Less than a month before California’s most significant transit-oriented housing law was set to take effect, the Los Angeles City Council voted to delay it.

On June 3, the council adopted two ordinances designed to postpone implementation of Senate Bill 79 before its July 1 effective date. The move capped a strategy that Mar Vista Voice has tracked since last fall and traces back to Councilmember Traci Park, who led the council’s opposition to SB 79 while it was moving through Sacramento and later authored the motion directing city staff to explore ways to slow its rollout after it became law.

Authored by Scott Wiener and signed by Gavin Newsom in 2025, SB 79 requires cities in transit-rich counties to allow more housing near rail stations and major bus corridors. In Los Angeles, the law could eventually open roughly 150 transit station areas to apartment buildings ranging from five to nine stories on land currently zoned for far less housing.
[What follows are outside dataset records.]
Sc₅Co₄Ni [P4/mmm], ε = +2.4% along [100], all other strain components zero | SevenNet-l3i5 (machine-learned potential) | E_strain 4.504 meV/atom | uniaxial stress (+ tensile, − compressive) 3.832 GPa
GaAl3N2P2 [P3m1], +4.5% biaxial strain in the (0001) plane, other dimensions held | r²SCAN | E_strain 46.95 meV/atom | average in-plane normal stress (+ tensile, − compressive) 9.899 GPa
Mo₂CrS₂Se₄ [P3m1], biaxially strained by -2% in the (0001) plane | r²SCAN+rVV10 (remark: not the ground state; doubtful) | E_strain 11.36 meV/atom | average in-plane normal stress (+ tensile, − compressive) -4.806 GPa
NaCl-type indium(II) selenide, +2.25% (001) biaxial strain, out-of-plane dimension fixed | PET-OMAD-S (machine-learned potential) | E_strain 8.778 meV/atom | average in-plane normal stress (+ tensile, − compressive) 2.364 GPa
HfZrN₂O [I4mm], +0.5% axial strain in the [110] direction | MACE-MPA-0 (machine-learned potential) | E_strain 0.268 meV/atom | uniaxial stress (+ tensile, − compressive) 0.962 GPa
PtSnSeS₂ [C2/m], biaxially strained by -0.75% in the (010) plane | optB88-vdW | E_strain 0.454 meV/atom | average in-plane normal stress (+ tensile, − compressive) -0.369 GPa
Ga₄CO₄ [I4̄], +0.5% axial strain in the [110] direction | PBEsol | E_strain 0.114 meV/atom | uniaxial stress (+ tensile, − compressive) 0.575 GPa
MgCu2SiS4 [I-42m], +2.25% biaxial strain in the (001) plane, other dimensions held | PBEsol | E_strain 10.39 meV/atom | average in-plane normal stress (+ tensile, − compressive) 3.855 GPa
HfSeH₂ [R3̄m], biaxially strained by -3% in the (0001) plane | vdW-DF3-opt1 | E_strain 19.93 meV/atom | average in-plane normal stress (+ tensile, − compressive) -8.717 GPa
Sr₂GeSe₄ [Ama2], biaxially strained by -1.5% in the (001) plane | r²SCAN | E_strain 2.120 meV/atom | average in-plane normal stress (+ tensile, − compressive) -0.782 GPa
Cs₂CoS₂F [P3̄m1], +0.75% axial strain in the [0001] direction | PET-OMAD-S (machine-learned potential) | E_strain 0.340 meV/atom | uniaxial stress (+ tensile, − compressive) 0.693 GPa
4H-stannic sulfide, sheared by +3.6% between the [0001] and [11̄00] axes | LDA | E_strain 1.153 meV/atom | shear stress σs 0.447 GPa
ordered Si₀.₅Sn₀.₅ [P6̄m2], biaxially strained by -1% in the (0001) plane | PBEsol | E_strain 2.538 meV/atom | average in-plane normal stress (+ tensile, − compressive) -1.538 GPa
In2Al2PAs3 [R3m], +1.12% shear strain between [1-100] and [11-20] | r²SCAN+D3(BJ)-ATM | E_strain 0.396 meV/atom | shear stress σs 0.460 GPa
Cu₂SiO₃ [Cmc2₁], biaxially strained by -0.8% in the (100) plane | rVV10 | E_strain 0.920 meV/atom | average in-plane normal stress (+ tensile, − compressive) -1.159 GPa
HfSn₂S₅Se [Cm], -4.5% axial strain in the [001] direction | PET-MAD-S 1.6+D3(BJ) (machine-learned potential) | E_strain 6.101 meV/atom | uniaxial stress (+ tensile, − compressive) -2.040 GPa
InAl₂NAs₂ [P3m1], +3% (0001) biaxial strain, out-of-plane dimension fixed | PBEsol | E_strain 20.09 meV/atom | average in-plane normal stress (+ tensile, − compressive) 5.115 GPa
B3P2Sb [Imm2], +3.6% uniaxial strain along [100], other dimensions held | PET-OMat-S (machine-learned potential) | E_strain 14.84 meV/atom | uniaxial stress (+ tensile, − compressive) 9.348 GPa
GaAlBP₃ [P3m1], biaxially strained by +1.5% in the (0001) plane | AM05 | E_strain 4.705 meV/atom | average in-plane normal stress (+ tensile, − compressive) 2.885 GPa
CsCl-type CoSi [Pm-3m], +1% uniaxial strain along [001] | PET-OMat-S (machine-learned potential) | E_strain 0.096 meV/atom | uniaxial stress (+ tensile, − compressive) 0.190 GPa
KIrS₂ [R3m], +1.5% axial strain in the [0001] direction | r²SCAN | E_strain 1.233 meV/atom | uniaxial stress (+ tensile, − compressive) 1.300 GPa
ordered Ge₀.₂₅Si₀.₇₅ [P6̄m2], biaxially strained by -3% in the (0001) plane | PET-MAD-S 1.6 (machine-learned potential) | E_strain 25.05 meV/atom | average in-plane normal stress (+ tensile, − compressive) -6.778 GPa
In5Ga2P5As2 [R3m], -0.75% biaxial strain in the (0001) plane | r²SCAN | E_strain 1.290 meV/atom | average in-plane normal stress (+ tensile, − compressive) -1.120 GPa
Ga₂Al₅As₂Sb₅ [R3m], ε = +2.4% along [0001], all other strain components zero | Hartree-Fock | E_strain 6.969 meV/atom | uniaxial stress (+ tensile, − compressive) 3.225 GPa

Calculated properties

| Formula | Symmetry | System | Functional | Computed band gap Eg [eV] | experiment |
|---|---|---|---|---|---|
| ordered Ge₀.₅Si₀.₅O₂ | I4₁md | +2% strain applied along the [110] axis | HSE06 | 5.24 | - |
| Al2 C1 O1 | R3̄m | (101̄0) plane strained biaxially by +2.25%, remaining dimensions unchanged | PBE0 | 2.18 | - |
| SrO2 | C2/c | at 5 GPa | DD-RSH-CAM | 6.64 | - |
| ordered Zr₀.₇₅Ti₀.₂₅O₂ | P4̄3m | (001) plane strained biaxially by +1.6% | HSEsol | 4.99 | - |
| BaIn2O4 | I41/amd | - | HISS+SOC | 3.92 | BaIn2O4 (monoclinic, P21/c): band gap = 2.8 eV (powder, diffuse reflectance) |
| ScIn2AlN4 | R3m | +1% biaxial strain in the (0001) plane | GW (G0W0 from PBEsol) | 2.38 | - |
| Be1 S2 Zn1 | P4̄m2 | (001) plane strained biaxially by -3% | WC | 2.65 | - |
| In1 S1 | Pnnm | (100) plane strained biaxially by -2.4% | r2SCAN | 2.13 | unstrained In1 S1 (orthorhombic, Pnnm): band gap = 2.07 eV (4.2 K) |
| Al1 As1 Ga3 N3 | P3m1 | - | mTASK | 0.00 | - |
| SnSi7 | P-4m2 | +2.4% biaxial strain in the (001) plane, other dimensions held | HSE06 | 0.87 | - |
| InAlTe3 | R32 | - | TASK | 0.23 | - |
| LiRhPdZn | F-43m | - | r2SCAN | 0.00 | - |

Rather than allowing the law to take effect on July 1, Los Angeles adopted a “phased implementation” strategy. One ordinance delays SB 79 citywide until after the city’s next Housing Element update, potentially pushing implementation back several years. A second ordinance creates a city-run program encouraging smaller multifamily projects near designated transit stations. Together, the measures effectively substitute the city’s preferred approach for the state’s.

The timing is notable. Los Angeles originally hoped to adopt its ordinance by March so the state could complete its required review before SB 79 took effect. Instead, the council approved the measures on June 3 and attached urgency clauses allowing them to take effect immediately. As a result, Los Angeles will have local delay measures in place when SB 79 takes effect statewide on July 1.

Housing advocates remain divided. Some groups have supported targeted delays in neighborhoods facing displacement pressures. Others, including Abundant Housing LA, argue that a citywide pause undermines the law’s purpose of opening high-resource and transit-rich neighborhoods to more housing.

For Mar Vista, the direct effects are likely to be limited, since most of the neighborhood falls outside SB 79’s transit zones. But housing markets are regional. Even if the law would have produced little housing in Mar Vista itself, delaying new homes near transit elsewhere in Los Angeles reduces opportunities citywide and prolongs the housing shortage SB 79 was designed to address.